The Permanent Crutch of the Backspace Key

I’ve often wondered what separated the writers of yesterday from the current batch today. Their work ethic, especially the pulp writers, puts any modern keyboard jockey to shame.

The fact that Max Brand, aka Frederick Faust, typed 13-14 pages a day… every day… for over 30 years makes my head spin. Him, along with many others, also did their work in one draft on a typewriter. Whether a reader considered it good was simply a matter of taste.

While we can point to the era and surmise it must have something to do with a greater focus, this is not the case as evidenced in this quote in Writer’s Digest:

“No one in this, the present year of our Lord, 1920, has any spare time.”

The author spends the next paragraph espousing the distractions and vices that keep people from finding time to focus on writing. I guess that’s always been a problem. Consider the book, How to Live on 24 Hours a Day, which was written in 1910, to teach people about this issue as well.
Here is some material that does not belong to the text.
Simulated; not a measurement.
{"material": "amorphous In₈₅Si₁₅ oxide", "family": "amorphous oxide semiconductors", "design": {"base": "In", "second": "Si", "second_percent": 15, "third": null, "third_percent": 0, "fourth": null, "fourth_percent": 0}, "nominal_atomic_percent": {"In": 33.01, "O": 61.17, "Si": 5.83}, "method": "One cell of this glass, which learned potentials quenched from the melt and DFT then relaxed. One cell's values scatter about the glass's. Springs kept the hot anions from pairing. So fast a quench leaves more disorder than a real glass has, and the composition may really crystallise or unmix. VASP then calculated the cells in r²SCAN+rVV10 at one k-point, without spin. A learned potential proposes how the ions follow a strain or a field, and directions in which it slides are pinned. That can leave one cell's modulus a fifth too high. The moduli are Voigt's averages, an upper bound. Neighbours are counted within 1.32 times the cation's usual distance to its three nearest anions, and their means are over the cations. The mean bond length averages each kind of bond's median. The formation energy is from the elements' crystals and molecules, with no correction. The electrons' responses are plain r²SCAN's. The spectrum is of independent electrons on a finer mesh, with the empty bands raised by HSE06's shift. Tauc's line is fitted where α is 30,000 to 200,000 per cm, and no gap is given where it ends well below the cells' lowest transitions. The index is at 633 nm, from ε∞ in a finite field, with that spectrum's dispersion.", "check_against_measurements": {"summary": "Against measurements on dense films and bulk glasses of oxides and oxynitrides, this method's mean error, and its root-mean-square error in a change, were: density 1% low and 5% (45 cases); Young's modulus 18% low and 21% (29 cases); index 1% high and 3% (34 cases); dielectric constant κ 3% low and 37% (76 cases); Tauc gap 13% low and 23% (31 cases, and 1 with no value). Over amorphous materials of all sorts, they were 1% high and 2% for 50 bond lengths, and 1% high and 13% for 53 coordination numbers. No formation energy or thermal conductivity was compared.", "properties": {"density": {"bar": "met", "least_change_taken_as_resolved": "12%"}, "Young's modulus": {"bar": "missed, with an error in a change of 21% (23% among films), against a bar of 11% and 64% for predicting no change", "least_change_taken_as_resolved": "26%"}, "refractive index": {"bar": "missed, with an error in a change of 4.1% among films, against a bar of 3.5% and 19% for predicting no change", "least_change_taken_as_resolved": "7%"}, "dielectric constant κ": {"bar": "missed, with an error in a change of 37% (45% among films), against a bar of 15% and 90% for predicting no change", "least_change_taken_as_resolved": "57%"}, "mean bond length": {"bar": "missed, with an error in a change of 2.7% among films, against a bar of 2% and 22% for predicting no change", "least_change_taken_as_resolved": "4%"}, "mean coordination number": {"bar": "missed, with an error in a change of 13% (15% among films), against a bar of 10% and 69% for predicting no change", "least_change_taken_as_resolved": "17%"}}}, "atoms_in_the_cell": {"In": 34, "O": 63, "Si": 6}, "density_g_per_cm3": 6.426, "youngs_modulus_gpa": 121.731, "mean_coordination": 5.55, "mean_bond_length_angstrom": 2.116, "formation_energy_ev_per_atom": -1.998, "static_dielectric_constant": 14.606, "bulk_modulus_gpa": 114.389, "shear_modulus_gpa": 46.018, "hse06_gap_between_levels_at_gamma_ev": 2.382, "failures": [], "structure_from_the_learned_potential": {"cubic_cell_side_angstrom": 10.97, "positions_angstrom": {"In": [[6.45, 2.214, 9.139], [5.439, 0.374, 6.192], [3.371, 8.437, 8.213], [0.851, 2.515, 9.847], [4.568, 5.089, 2.625], [6.942, 4.684, 0.044], [2.601, 10.449, 0.85], [8.907, 4.519, 8.387], [6.303, 7.974, 4.189], [4.175, 7.413, 0.064], [5.979, 3.508, 5.866], [2.57, 7.751, 3.207], [3.582, 4.409, 8.682], [2.928, 2.417, 3.699], [0.825, 7.131, 5.961], [7.789, 0.212, 4.249], [7.116, 2.751, 2.989], [4.235, 2.434, 0.578], [10.274, 8.862, 3.65], [9.194, 10.878, 10.747], [1.304, 0.048, 5.288], [9.132, 0.531, 7.571], [8.678, 7.498, 9.648], [6.048, 6.833, 7.663], [0.98, 3.361, 6.677], [0.569, 9.741, 8.563], [8.572, 8.567, 6.321], [1.464, 5.005, 1.139], [0.98, 5.947, 9.018], [3.198, 0.682, 8.635], [6.109, 10.517, 1.209], [6.308, 9.868, 9.229], [3.653, 5.814, 5.638], [9.022, 5.51, 4.101]], "O": [[8.159, 6.649, 0.463], [2.407, 9.792, 9.621], [7.791, 0.541, 9.117], [3.133, 6.55, 9.385], [8.666, 2.117, 4.456], [2.972, 3.601, 1.952], [5.288, 2.092, 7.417], [4.575, 6.811, 3.869], [2.045, 4.327, 10.173], [4.29, 7.608, 6.577], [3.416, 9.554, 2.891], [5.585, 10.036, 4.337], [6.047, 1.731, 4.653], [7.511, 0.74, 2.228], [5.077, 3.725, 10.008], [9.92, 7.202, 5.097], [10.381, 8.865, 10.304], [1.984, 5.219, 7.052], [7.594, 9.571, 10.887], [0.465, 6.6, 0.061], [10.608, 4.979, 2.585], [4.174, 4.0, 4.507], [1.91, 10.721, 7.205], [10.49, 2.352, 2.622], [10.161, 9.774, 6.957], [1.928, 6.225, 4.464], [7.634, 6.617, 3.035], [10.62, 0.677, 9.289], [2.411, 2.572, 8.16], [1.203, 8.89, 4.641], [4.711, 10.355, 7.904], [7.29, 5.792, 9.021], [4.993, 4.957, 7.125], [4.55, 0.793, 2.356], [7.121, 7.115, 5.891], [7.681, 8.571, 8.208], [1.486, 8.716, 1.292], [6.506, 8.577, 2.085], [5.782, 6.277, 1.069], [5.284, 8.003, 9.286], [8.418, 3.812, 1.686], [2.588, 1.345, 10.674], [10.029, 4.265, 5.534], [5.471, 0.936, 10.542], [8.303, 9.19, 4.276], [10.226, 1.886, 6.521], [9.949, 6.39, 8.399], [4.428, 9.462, 0.412], [10.642, 0.137, 1.154], [10.014, 8.057, 1.841], [1.764, 0.863, 2.495], [7.519, 10.797, 6.34], [10.841, 3.611, 0.41], [10.891, 3.85, 8.459], [7.999, 3.217, 6.894], [5.721, 3.588, 1.65], [3.053, 6.366, 1.612], [8.028, 3.311, 9.889], [10.608, 0.014, 3.835], [1.45, 2.197, 5.069], [1.295, 7.845, 7.825], [7.18, 4.392, 4.374], [3.505, 0.505, 4.81]], "Si": [[0.125, 0.873, 2.503], [7.143, 7.168, 1.606], [9.178, 2.893, 5.753], [10.019, 3.667, 1.801], [4.269, 10.702, 3.584], [0.123, 8.083, 0.656]]}}, "structure_relaxed_by_dft": {"cubic_cell_side_angstrom": 10.95, "positions_angstrom": {"In": [[6.439, 2.217, 9.109], [5.419, 0.37, 6.174], [3.367, 8.431, 8.2], [0.846, 2.511, 9.822], [4.565, 5.085, 2.616], [6.938, 4.675, 0.046], [2.582, 10.429, 0.846], [8.893, 4.515, 8.365], [6.29, 7.957, 4.186], [4.173, 7.403, 0.066], [5.958, 3.498, 5.848], [2.558, 7.737, 3.197], [3.581, 4.408, 8.667], [2.943, 2.406, 3.701], [0.83, 7.109, 5.958], [7.781, 0.198, 4.23], [7.101, 2.744, 2.977], [4.217, 2.434, 0.575], [10.261, 8.844, 3.647], [9.168, 10.865, 10.746], [1.284, 0.044, 5.303], [9.105, 0.526, 7.559], [8.661, 7.495, 9.636], [6.032, 6.814, 7.65], [0.982, 3.357, 6.658], [0.566, 9.732, 8.551], [8.573, 8.532, 6.311], [1.467, 4.995, 1.145], [0.978, 5.946, 9.003], [3.213, 0.693, 8.637], [6.094, 10.49, 1.2], [6.299, 9.857, 9.201], [3.645, 5.804, 5.623], [9.008, 5.497, 4.096]], "O": [[8.155, 6.62, 0.464], [2.396, 9.774, 9.623], [7.767, 0.546, 9.107], [3.139, 6.534, 9.364], [8.649, 2.097, 4.446], [2.966, 3.596, 1.959], [5.26, 2.087, 7.402], [4.565, 6.797, 3.863], [2.049, 4.32, 10.162], [4.275, 7.603, 6.552], [3.412, 9.531, 2.876], [5.585, 10.017, 4.319], [6.026, 1.725, 4.628], [7.512, 0.736, 2.193], [5.077, 3.722, 9.988], [9.907, 7.182, 5.091], [10.36, 8.852, 10.283], [1.979, 5.221, 7.034], [7.586, 9.538, 10.864], [0.449, 6.579, 0.066], [10.586, 4.975, 2.59], [4.173, 3.99, 4.505], [1.917, 10.715, 7.21], [10.46, 2.35, 2.616], [10.159, 9.769, 6.915], [1.916, 6.201, 4.443], [7.613, 6.596, 3.038], [10.587, 0.676, 9.275], [2.416, 2.574, 8.137], [1.211, 8.874, 4.637], [4.696, 10.325, 7.882], [7.279, 5.778, 9.006], [4.988, 4.949, 7.113], [4.543, 0.796, 2.346], [7.109, 7.089, 5.887], [7.688, 8.576, 8.19], [1.47, 8.692, 1.308], [6.491, 8.563, 2.078], [5.774, 6.266, 1.064], [5.289, 7.988, 9.268], [8.394, 3.818, 1.679], [2.568, 1.353, 10.661], [10.01, 4.254, 5.534], [5.43, 0.926, 10.492], [8.288, 9.16, 4.268], [10.212, 1.875, 6.513], [9.928, 6.395, 8.365], [4.414, 9.451, 0.41], [10.639, 0.129, 1.152], [9.961, 8.053, 1.836], [1.767, 0.864, 2.496], [7.497, 10.778, 6.33], [10.818, 3.607, 0.403], [10.872, 3.849, 8.44], [7.978, 3.195, 6.889], [5.707, 3.578, 1.644], [3.052, 6.357, 1.606], [8.024, 3.298, 9.869], [10.581, 0.017, 3.836], [1.445, 2.189, 5.052], [1.293, 7.841, 7.816], [7.179, 4.373, 4.373], [3.496, 0.49, 4.809]], "Si": [[0.128, 0.876, 2.506], [7.139, 7.153, 1.605], [9.158, 2.877, 5.744], [9.997, 3.666, 1.794], [4.261, 10.678, 3.575], [0.106, 8.066, 0.659]]}}, "run_times": ["melt and quench on the learned potential PET-MAD-S 1.6, 6 runs (103 atoms): 5,800 to 7,606 s each on 4 vCPUs (Intel Xeon).", "r²SCAN+rVV10 relaxation in VASP, 6 runs (103 atoms): 515 to 3,042 s each on 16 vCPUs (AMD EPYC, Intel Xeon).", "r²SCAN response to a field in VASP, 4 runs (103 atoms): 1,287 to 2,724 s each on 16 vCPUs (AMD EPYC, Intel Xeon).", "r²SCAN+rVV10 force constants in VASP, 4 runs (103 atoms): 900 to 1,354 s each on 16 vCPUs (AMD EPYC, Intel Xeon).", "r²SCAN+rVV10 elastic constants in VASP, 6 runs (103 atoms): 1,379 to 2,496 s each on 16 vCPUs (AMD EPYC, Intel Xeon).", "HSE06 levels in VASP, 4 runs (103 atoms): 178 to 435 s each on 16 vCPUs (Intel Xeon).", "r²SCAN optical spectrum in VASP, 4 runs (103 atoms): 1,022 to 2,203 s each on 16 vCPUs (AMD EPYC, Intel Xeon)."]}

Technology could be the next culprit, but it’s far too general of an accusation. Me going out and getting a typewriter isn’t going to magically turn me into a 1930s pulp writer or pound out prose like Hemingway on the merit of using the same tools they did. That’s nonsense.

Our modern computers with their writing programs are nothing more than typewriters on steroids, perfectly developed to make the writing easier. No need to feed paper into the machine, replace the ribbon or fix jammed keys – although spilling coffee on your keyboard results in a much worse headache.

However, I do notice one small detail that has made all the difference: the backspace (or delete) key.

Our writing programs have trained us it’s okay to make mistakes because we can immediately self-edit. Fixing an error on a typewriter is a giant pain in the ass, which is why you paid particular attention to each sentence. Going back and deleting swaths of paragraphs, or even lines here and there, would bring anyone to their knees.

Today, it’s a few keystrokes and you’re off again.

Unfortunately, it’s also trained us to only think a few words at a time. If you consider how your brain works when you’re writing something (even a text), the idea forms in your brain and your fingers go to work without the thought being complete. Then you get mid-sentence and you have to stop and think how the sentence will end.

How often do you hit that backspace key when you’re writing a text longer than a few words to someone?

We self-edit like crazy because the consequence is minimal.

In essence, the backspace key has become our crutch in the same way the written word became our crutch for memory. There was no need to train your brain to memorize encyclopedias worth of information when the same information could be accessed at any time.

Sure, this freed up the brain to handle other tasks and we’re better off for it (mostly), but we did lose something in the process.

Perhaps our ability to focus again should come from a resurgence of our ability to think thoroughly before committing words to the screen. If you’re taking the time to consider what you’re trying to say, your temptation to interrupt that task by checking email/social media/cat videos will diminish.

Also, it’s not a bad idea to take a few seconds to think before we do.